-1

I have a column of data set that looks like this:

$abc.MSFT

$MSFT

$msft

$abcMSFTxyz

I want the following output:

$MSFT  

$msft

My attempt at filtering:

dplyr::filter(Tweets, grepl("\\bMMM$\\b", ignore.case = TRUE, V2))

returns:

$abc.MSFT

$MSFT

$msft

or

dplyr::filter(Tweets,grepl("^$MMM$", ignore.case = TRUE, V2))

returns:

Wagish
  • 3
  • 6
  • 1
    try `grepl("^\\$msft$", ignore.case = TRUE, x)`. The dollar sign is a special character in regex. If you want a literal `$` matched, you must escape the character with backslashes. – Pierre L Oct 08 '15 at 01:48
  • @ Pierre \\bMMM$\\b works but it cannot ignore punctuation characters at the start of the string. I want it to ignore all other punctuation characters except for the $ character. – Wagish Oct 08 '15 at 01:51
  • @ Pierre, okay I'll try. Thanks – Wagish Oct 08 '15 at 01:52
  • If `"\\bMMM$\\b"` matches `"MSFT"` for you then I know nothing about regex and you should be the one answering questions.
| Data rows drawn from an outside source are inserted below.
| Formula | Symmetry | System | Functional | Remark | Result |
|---|---|---|---|---|---|
| cubic Ba₃Nb₄O₁₂ | Im3̄m | - | HSE12 | doubtful: the k-mesh, or the interpolation on it, may be too coarse | density of states within about 0.4 eV of the Fermi level 0.145 states/eV per atom |
| SrCaZnPAs | Cmc21 | neutral Zn-on-P antisite, 30-atom cell | HSE | - | calculated widest gap near the Fermi level 0.448 eV; calculated gap between filled and empty levels 0.135 eV; net spin moment of the cell 1 μB |
| rhombohedral In₂Al₃P₃Sb₂(112̄0) slab | R3m | 6.2 Å thick | r²SCAN | - | mean distance to the nearest neighbour 2.503 Å; distance between the film's outermost nuclei 5.331 Å; shortest distance between two atoms 2.320 Å |
| monoclinic Bi₂Te₂Se | C2/m | - | r2SCAN+rVV10 | - | volume 33 Å³ per atom |
| tetragonal Zr₄FeCu₃(110) slab | P4/mmm | 11.3 Å thick | GGA-PBEsol | - | surface energy 1.8 J/m² |
| tetragonal MgHg₄S₄Te | I4̄m2 | - | r²SCAN | - | lattice constant a 4.278 Å; lattice constant c 29.59 Å; density 6.639 g/cm³; mean distance to the nearest neighbour 2.572 Å; mean distance from S to its 4 nearest neighbours 2.556 Å |
| tetragonal In₄PAs₂Sb(100) slab | I4̄2m | 6.1 Å thick | LDA | doubtful | work function 5.0 eV |
| CaPdBi | - | (100) film, about 11 Å thick (on the ordered crystal's own axes) | HSE12 | - | work function 3.9 eV |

First-principles data

At the r²SCAN level, NaAlO2 (Fd-3m) shows a bulk modulus of 99 GPa. According to r²SCAN, TlCu3S2 (C2/m) has a bulk modulus of 50 GPa. According to r²SCAN, Fe7Al (Im-3m) has a bulk modulus of 173 GPa. At the r²SCAN level, Hf3MnFe8 (R3m) shows a bulk modulus of 154 GPa. At the r²SCAN level, Mn5FeCo6 (Cmmm) shows a bulk modulus of 208 GPa. According to r²SCAN, Ba2AgO3 (Immm) has a bulk modulus of 84 GPa. At the r2SCAN+rVV10 level, InGaSeS2 (R3m) shows a bulk modulus of 39 GPa. According to r²SCAN, Mg3Te2Se (Cc) has a bulk modulus of 41 GPa. According to r²SCAN, ScTaC2 (R-3m) has a bulk modulus of 244 GPa. At the r²SCAN level, MgOsO4 (Cmmm) shows a bulk modulus of 168 GPa. At the r²SCAN level, Mg2Fe2O5 (Cmcm) shows a bulk modulus of 180 GPa. According to r2SCAN+rVV10, Cd3AsI3 (Pnma) has a bulk modulus of 22 GPa. At the r²SCAN level, Mn2GaGe (P4/mmm) shows a bulk modulus of 78 GPa. According to r²SCAN, Th3Bi2N2 (C2/m) has a bulk modulus of 84 GPa. At the r²SCAN level, Hf4C3 (R-3m) shows a bulk modulus of 183 GPa. According to r²SCAN, ZnSnF6 (Fm-3m) has a bulk modulus of 92 GPa.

Calculated properties

- TiSiO4 in I-4, +3% biaxial strain in the (001) plane, other dimensions held: MACE-MPA-0 (machine-learned potential) (remark: doubtful: the cell's symmetry or starting geometry may have kept it from a lower structure) energy relative to the unstrained cell 7.047 meV/atom, mean in-plane stress, positive in tension -2.168 GPa
- rhombohedral Al5P2AsSb2 in R3m, (0001) biaxial strain, ε∥ = -3%, ε⊥ = 0: PBEsol energy relative to the unstrained cell 23.59 meV/atom, mean in-plane stress, positive in tension -5.420 GPa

I'd be really interested in seeing the code example. (Not just you saying "it returns..") – Pierre L Oct 08 '15 at 01:54
  • 1
    @ Pierre Thanks your solution works! – Wagish Oct 08 '15 at 01:57
  • @ Pierre http://stackoverflow.com/questions/17906003/detecting-word-boundary-with-regex-in-data-frame-in-r , I used that example to try :) – Wagish Oct 08 '15 at 01:59
  • That method could work too, but you have to remember to include the backslashes `"^\\b\\$msft\\b"` – Pierre L Oct 08 '15 at 02:04

1 Answers1

0

One way to approach it:

x <- c("$abc.MSFT", "$MSFT", "$msft", "$abcMSFTxyz")
Tweets <- data.frame(V2=x, stringsAsFactors=F)
Tweets
#           V2
#1   $abc.MSFT
#2       $MSFT
#3       $msft
#4 $abcMSFTxyz

#your way
dplyr::filter(Tweets, grepl("\\bMMM$\\b", ignore.case = TRUE, V2))
[1] V2
<0 rows> (or 0-length row.names)

#another way
dplyr::filter(Tweets, grepl("^\\$msft$", ignore.case = TRUE, V2))
     V2
1 $MSFT
2 $msft

From regex help:

..there are 12 characters with special meanings: the backslash \, the caret ^, the dollar sign $, the period or dot ., the vertical bar or pipe symbol |, the question mark ?, the asterisk or star *, the plus sign +, the opening parenthesis (, the closing parenthesis ), and the opening square bracket [, the opening curly brace {, These special characters are often called "metacharacters".

And the fix:

If you want to use any of these characters as a literal in a regex, you need to escape them with a backslash. If you want to match 1+1=2, the correct regex is 1\\+1=2. Otherwise, the plus sign has a special meaning.

Research regular expressions. They are worth the time to learn whatever language you wish to program in.

Pierre L
  • 28,203
  • 6
  • 47
  • 69